FAQ
What is the easiest way to reorder a sequence pseudo-randomly?


That is, for a sequence 1,2,3,4 to produce an arbitrary ordering (eg
2,1,4,3) that is different each time.


I'm writing a simulation and would like to visit all the nodes in a
different order at each iteration of the simulation to remove the risk
of a fixed order introducing spurious evidence of correlation.

Search Discussions

  • Chris Angelico at May 24, 2013 at 8:37 am

    On Fri, May 24, 2013 at 6:14 PM, Peter Brooks wrote:
    What is the easiest way to reorder a sequence pseudo-randomly?

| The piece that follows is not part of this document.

Rh on Si's site in zinc-blende GeSi [F-43m] was studied in DD-RSH-CAM (remark: less sure for a partly filled d or f shell), where its ε(+/0) − E_v equals 0.38 eV, its E_c − ε(+/0) equals 0.63 eV, its ε(0/−) − E_v equals 0.75 eV and its E_c − ε(0/−) equals 0.26 eV. gaseous GaMe2I (name: iododimethylgallium) was studied in ωB97M-V//ωB97X-D3(BJ) (remark: not checked against measurements), where its AIE equals 8.68 eV and its electron affinity (adiabatic) equals 0.64 eV. the gas-phase reaction CoI2 → CoI + I was studied in rev-vdW-DF2//PBE0-D3(BJ) (remark: not checked against measurements; spin-orbit coupling is treated only roughly), where its enthalpy of reaction at 298 K equals 281.1 kJ/mol. HfO₂ (polar orthorhombic Pca2₁) doped with La on 12.5% of the cation sublattice and charge-balanced by vacancies on 3.12% of O sites (stress-free, one quasi-random Hf28La4O62 cell) was studied in HSE06 hybrid DFT (remark: not checked against measurements; the polar phase is strongly distorted), where its direction-averaged optical permittivity equals 4.35. the gas-phase abstraction GaF3 + H → GaF2 + HF was studied in r²SCAN-D4//ωB97X-D3(BJ), where its ΔH_rxn at 298 K equals -53.9 kJ/mol. Within r²SCAN+rVV10, the etch step (*Ge)2(*GeH)GeH + HF(g) → (*Ge)(*GeH)GeHF + *GeH (HF breaking the Ge-Ge back bond) on (2×1) Ge(100) with one hydrogen atom chemisorbed on each atom of the surface dimers (1.28 nm² cell) is found to have a difference in outward supercell dipole between the transition state and the starting surface (TS minus surface) of -0.08 e Å, a charge q on the reacting F at the TS geometry by Hirshfeld partitioning of -0.14 e, a charge q on the reacting H at the TS geometry by Hirshfeld partitioning of 0.05 e and an out-of-plane dipole change per cell with the reaction products still adsorbed (relative to the surface before reaction, positive outwards) of -0.18 e Å. the ionization equilibrium [RuO₃(OH)(H₂O)]⁻ ⇌ H⁺ + [RuO₃(OH)₂]²⁻ in water was studied in ωB97M-V/SMD//B3LYP-D4 with no outer waters and a literature proton hydration energy (remark: this method missed its lab check; the method's mean absolute error on like measurements is 4.1 log units), where its pKa value at 25 °C equals 10.3 and its standard Gibbs free energy of reaction at 25 °C equals 58.6 kJ/mol. Within PBE0-D3(BJ)//ωB97X-D3(BJ), gaseous SeMe(vinyl) (name: methyl(vinyl)selenium) (remark: not checked against measurements) is found to have a vertical IP of 8.07 eV and an AIE of 7.93 eV. Within RPBE, interfacial O at coincident Mo(110)/3C-SiC(111) (Si-terminated) (one solute atom per 0.84 nm², matched at 6:5 surface cells, rotated by 19.5°, SiC strained by 2.3% and 0.2%) (remark: the same calculation in r2SCAN missed its lab check; an idealized interface, with no sites tried inside the SiC; includes a transfer of charge that parted faces wouldn't have) is found to have a ΔW_sep per solute atom (Rice-Wang), solute on the SiC fracture surface, negative for embrittlement of -1.68 eV. Within ωB97X-D3(BJ), gaseous Ni(EtCp)H⁻ (doublet, anion of: (ethylcyclopentadienyl)hydridonickel) is found to have a shortest center-to-ligand Ni-C distance of 2.128 angstrom, a longest Ni(center)–C(ligand) distance of 2.562 angstrom, a r(Ni-H) (center to ligand) of 1.581 angstrom and a EtCp-Ni-H angle of 156 degrees. A C atom (bonded to 3 H and Si; one of 2 alike) of intact adsorbed SiMe2(NMe2)2 on hydroxylated m-HfO₂(1̄11) with terminal and bridging OH coverages of 2.3 and 2.3 nm⁻² (coverage 0.76 per nm²) was studied in HSE06 ΔSCF on r²SCAN+rVV10 geometries (remark: its lab check passed, but had no case like this), where its C 1s core-level binding energy (CLBE, from the surface's pre-adsorption vacuum level, aligned to one measured peak) equals 289.46 eV. A C atom (in C8H19MoN2O; bonded to 3 H and C; one of 6 alike) of the adsorbed product of the step O-Mo(NtBu)2(NMe2)* + H2O → O-Mo(NtBu)2(OH)* + HNMe2 (earlier: Mo(NtBu)2(NMe2)2 binds at O-H and loses NMe2 as HNMe2) on silanol-terminated SiO₂ (α-cristobalite, (101) face) with 4.9 single ≡Si–OH sites per nm² (coverage 0.61 per nm²) was studied in r²SCAN ΔSCF on r²SCAN+rVV10 geometries (remark: not checked against measurements; the product may have lower forms), where its core-level C 1s binding-energy shift (relative to C bonded to 3 H and C in gaseous Mo(NtBu)2(NMe2)2) equals 0.25 eV, its initial-state part of the C 1s shift (relative to C bonded to 3 H and C in gaseous Mo(NtBu)2(NMe2)2) equals 0.79 eV and its final-state (screening) part of the C 1s shift (relative to C bonded to 3 H and C in gaseous Mo(NtBu)2(NMe2)2) equals -0.54 eV. An N atom (in C7H14HfN3; bonded to H, N and Hf; accepting an H bond from N) of the adsorbed product of the step N-Hf(C5H5)(NMe2)2* + N2H4 → N-Hf(C5H5)(NMe2)(NHNH2)* + HNMe2 (earlier: HfCp(NMe2)3 binds at N-H and loses NMe2 as HNMe2) on β-Si₃N₄ (0001) facet functionalized with NH₂ at 6.0/nm² and NH at 6.0/nm² (coverage 0.67 per nm²) was studied in r²SCAN ΔSCF on r²SCAN+rVV10 geometries (remark: not checked against measurements; the product may have lower forms), where its N 1s core-electron binding energy shift (ΔCEBE) relative to N bound to 2 H and N in an isolated N₂H₄ molecule equals -3.14 eV, its initial-state contribution to the N 1s core-level shift relative to N bonded to 2 H and N in gas-phase N₂H₄ equals -0.76 eV and its final-state contribution to the N 1s core-level shift relative to N bonded to 2 H and N in gas-phase N₂H₄ equals -2.38 eV. Within GGA-PBEsol, Hf₀.₅Zr₀.₅O₂ (polar orthorhombic Pca2₁) doped with Nd on 12.5% of the cation sublattice and charge-balanced by vacancies on 3.12% of O sites (stress-free, one quasi-random Hf14Zr14Nd4O62 cell, single domain, axis 1 the long one and 3 along the polarization as counted from fluorite) (remark: not checked against measurements) is found to have a stress-form piezoelectric constant (e33) of -0.90 C m⁻², a stress-form piezoelectric constant (e31) of -0.24 C m⁻², a stress-form piezoelectric constant (e32) of -1.08 C m⁻², a stress-form piezoelectric constant (e15) of 0.19 C m⁻² and a stress-form piezoelectric constant (e24) of 0.76 C m⁻². the aqueous conversion of [Ta(C5HF6O2)(OH)4] (distorted octahedral, singlet, ligand bound by 2 carbonyl O) to [Ta(C5HF6O2)(OH)4(H2O)] (octahedral, singlet, ligand bound by 1 carbonyl O) (balanced by liquid water; ligand, in any protonation state: hexafluoroacetylacetonate) was studied in PBE0-D3(BJ)/SMD//B3LYP-D4 with no outer waters (remark: not checked against measurements), where its ΔG° at 25 °C equals 24.0 kJ/mol. the aqueous reaction SiF₃-N(SiH₃)₂ + H₂F₃⁻ (Si–N scission, SiN_x cluster model) (3 further explicit waters, etchant at 1 mol/L, associative path) was studied in LC-ωPBE-D3(BJ)/SMD//B3LYP-D4 (remark: this method missed its lab check; ωB97M-V's Si-N barriers are far below those from measured etch rates), where its activation free energy at 25 °C (largest rise from the reactants or any earlier minimum) equals 36.6 kJ/mol and its log10 of the per-bond transition state theory rate in s⁻¹ at 25 °C in 1 M etchant equals 6.4. a rutile TiO₂ supercell (8 formula units) with 1 Si substituting for Ti ((001) film at +2% biaxial strain, space group C2, the ideal rutile cell's axes a ≤ b, single domain at 0 K and fixed strain) was studied in r²SCAN+rVV10 with PBEsol's Born charges and ε∞ (remark: this method missed its lab check; functionals disagree on how polar it is; the cell is polar, so this may be a frozen ferroelectric's response; undoped rutile TiO2 comes out much too soft), where its directionally averaged static relative permittivity ε_r equals 89.2, its static relative permittivity along the film normal equals 94.5, its static ε_r (E ∥ a) equals 86.5, its static dielectric tensor component ε_bb equals 86.5 and its static permittivity ε_c equals 94.5. A Mo atom (bonded to O and 4 Cl, and to O of the surface) of intact adsorbed MoOCl4 on Ru(0001) with a quarter monolayer of atomic oxygen adsorbed at hcp hollows in a (2×2) arrangement (coverage 0.99 per nm²) was studied in RPBE ΔSCF on r²SCAN+rVV10 geometries (remark: not checked against measurements; at best metastable, as a reacted form is lower; less sure for a transition metal in a compound), where its E_B(Mo 3d5/2) + φ(adsorbate-free surface) − E_B(Mo 3d5/2 of gaseous MoOCl₄, site bonded to O and 4 Cl) equals -5.02 eV. An O atom (bonded to 3 In and 1 Zn; 2.36 Å from the defect) at interstitial H (charge -1; as H on metal; nearest metals In at 1.9 Å, In at 1.9 Å, Zn at 2.7 Å, In at 3.2 Å and In at 3.3 Å) in amorphous InGaZnO_x (In/Ga/Zn molar ratio 3/2/1) was studied in HSE06 on r²SCAN geometries (remark: such values missed their lab check; a learned potential made the glass; usually not the lowest form at this charge), where its electric quadrupole coupling constant C_Q of the O-17 nucleus equals -1.92 MHz. Within GGA-PBEsol, the jump of one solute Ge atom into a neighboring Al vacancy in Al [Fm-3m] (2.83 Å jump with fractional vector 0, 0.5, 0.5) (remark: not checked against measurements) is found to have a migration energy E_m of 0.41 eV. Within r²SCAN+rVV10, one platinum atom on an unsupported 1H-phase MoTe₂ monolayer with one tellurium vacancy on the upper side (at the transition state for passing through) is found to have a signed height from the midplane of the layer, positive above of -2.13 angstrom, an atoms-in-molecules (AIM) charge on Pt of -0.61 e, a site-projected moment of Pt (Hirshfeld scheme) of 0.01 μ_B, a net spin magnetization of 0 μ_B, a closest Pt–Te distance of 2.45 angstrom and a closest Pt–Mo distance of 2.47 angstrom. Si on C's site in C [Fd-3m] (neutral, 1e20 defects/cm³) was studied in HSE06 (partly with r²SCAN force constants) + T-matrix and Boltzmann transport (remark: the same calculation in r2SCAN missed its lab check), where its mean inverse phonon lifetime at 4 THz from defect-induced force-constant changes alone equals 0.071 ns⁻¹, its mean inverse phonon lifetime at 6 THz from defect-induced force-constant changes alone equals 0.37 ns⁻¹, its mean inverse phonon lifetime at 8 THz from defect-induced force-constant changes alone equals 1.3 ns⁻¹, its mean inverse phonon lifetime at 12 THz from defect-induced force-constant changes alone equals 7.9 ns⁻¹, its mean inverse phonon lifetime at 16 THz from defect-induced force-constant changes alone equals 61 ns⁻¹ and its mean inverse phonon lifetime at 24 THz from defect-induced force-constant changes alone equals 71 ns⁻¹. An O atom (neighbours Zn at 1.95 Å (which has 4 O), Zn at 1.95 Å (4 O), Zn at 2.02 Å (4 O), Zn at 2.04 Å (4 O); 3.45 Å from the defect) at an O vacancy (charge 0; the missing O was bonded to 1 In, 1 Ga and 1 Zn; nearest metals Zn at 1.4 Å, Ga at 1.7 Å, In at 1.9 Å, Zn at 2.8 Å and Zn at 3.4 Å) in low-density a-InGaZnO₄ (ρ = 5.53 g/cm³) (1 eV broadening, energy scale calibrated to ZnO's measured peak) was studied in r²SCAN with half a core hole (remark: not checked against measurements; a learned potential made the glass), where its X-ray absorption cross-section σ at O K-edge peak 1 of 4 equals 1.06 Mb, its O K-edge XANES peak height (absolute cross section, 2nd of 4 peaks) equals 1.33 Mb, its absolute height of the 3rd of 4 oxygen K-edge absorption peaks equals 0.82 Mb and its oxygen K-edge X-ray absorption cross section at peak 4 of 4 equals 0.55 Mb. Within transition-state theory on rev-vdW-DF2//r²SCAN+rVV10, the reaction O-[C6H11]* + HfCl4 → O-HfCl3* + [C6H11]Cl at a full inhibitor layer of 3-hexyne (bound by hexyne + H* → C6H11*; 2.7 per nm²), less one molecule per cell, on amorphous TiO₂ surface bearing 4.1 OH groups per nm² (1.46 nm² cell, gas at 10 Pa) (remark: not checked against measurements; from a constrained structure, not a true saddle; one patch of a glass that a learned potential made; with estimated vibrations) is found to have a log10 of the rate constant from the adsorbed state in s⁻¹ at 250 °C of -7.3.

    That is, for a sequence 1,2,3,4 to produce an arbitrary ordering (eg
    2,1,4,3) that is different each time.

    I'm writing a simulation and would like to visit all the nodes in a
    different order at each iteration of the simulation to remove the risk
    of a fixed order introducing spurious evidence of correlation.

    Permuting a sequence iteratively to cover every possibility? Good fun.


    Here's one way of looking at it. Imagine the indices of all elements
    are in some special "base" like so:


    [a, b, c, d] --> a*4+b*3+c*2+d*1


    Then iterate up to the highest possible value (ie 4*3*2*1), picking
    indices for each accordingly. I don't know how efficient this will be,
    but here's a simple piece of code to do it:

    def permute(lst,pos):
      lst=lst[:] # Take a copy
      ret=[None]*len(lst)
      for i in range(len(lst)):
       pos,idx=divmod(pos,len(lst))
       ret[i]=lst[idx]
       del lst[idx]
      return ret

    for i in range(4*3*2*1):
      permute([10,20,30,40],i)




    [10, 20, 30, 40]
    [20, 10, 30, 40]
    [30, 10, 20, 40]
    [40, 10, 20, 30]
    [10, 30, 20, 40]
    [20, 30, 10, 40]
    [30, 20, 10, 40]
    [40, 20, 10, 30]
    [10, 40, 20, 30]
    [20, 40, 10, 30]
    [30, 40, 10, 20]
    [40, 30, 10, 20]
    [10, 20, 40, 30]
    [20, 10, 40, 30]
    [30, 10, 40, 20]
    [40, 10, 30, 20]
    [10, 30, 40, 20]
    [20, 30, 40, 10]
    [30, 20, 40, 10]
    [40, 20, 30, 10]
    [10, 40, 30, 20]
    [20, 40, 30, 10]
    [30, 40, 20, 10]
    [40, 30, 20, 10]


    It works, it produces a unique list for any given index provided, but
    it's not the cleanest or most efficient. But I know someone'll improve
    on it... or tell me I'm an idiot for not taking a more obvious
    approach :)


    ChrisA
  • Fábio Santos at May 24, 2013 at 8:47 am

    On 24 May 2013 09:41, "Chris Angelico" wrote:
    On Fri, May 24, 2013 at 6:14 PM, Peter Brooks
    wrote:
    What is the easiest way to reorder a sequence pseudo-randomly?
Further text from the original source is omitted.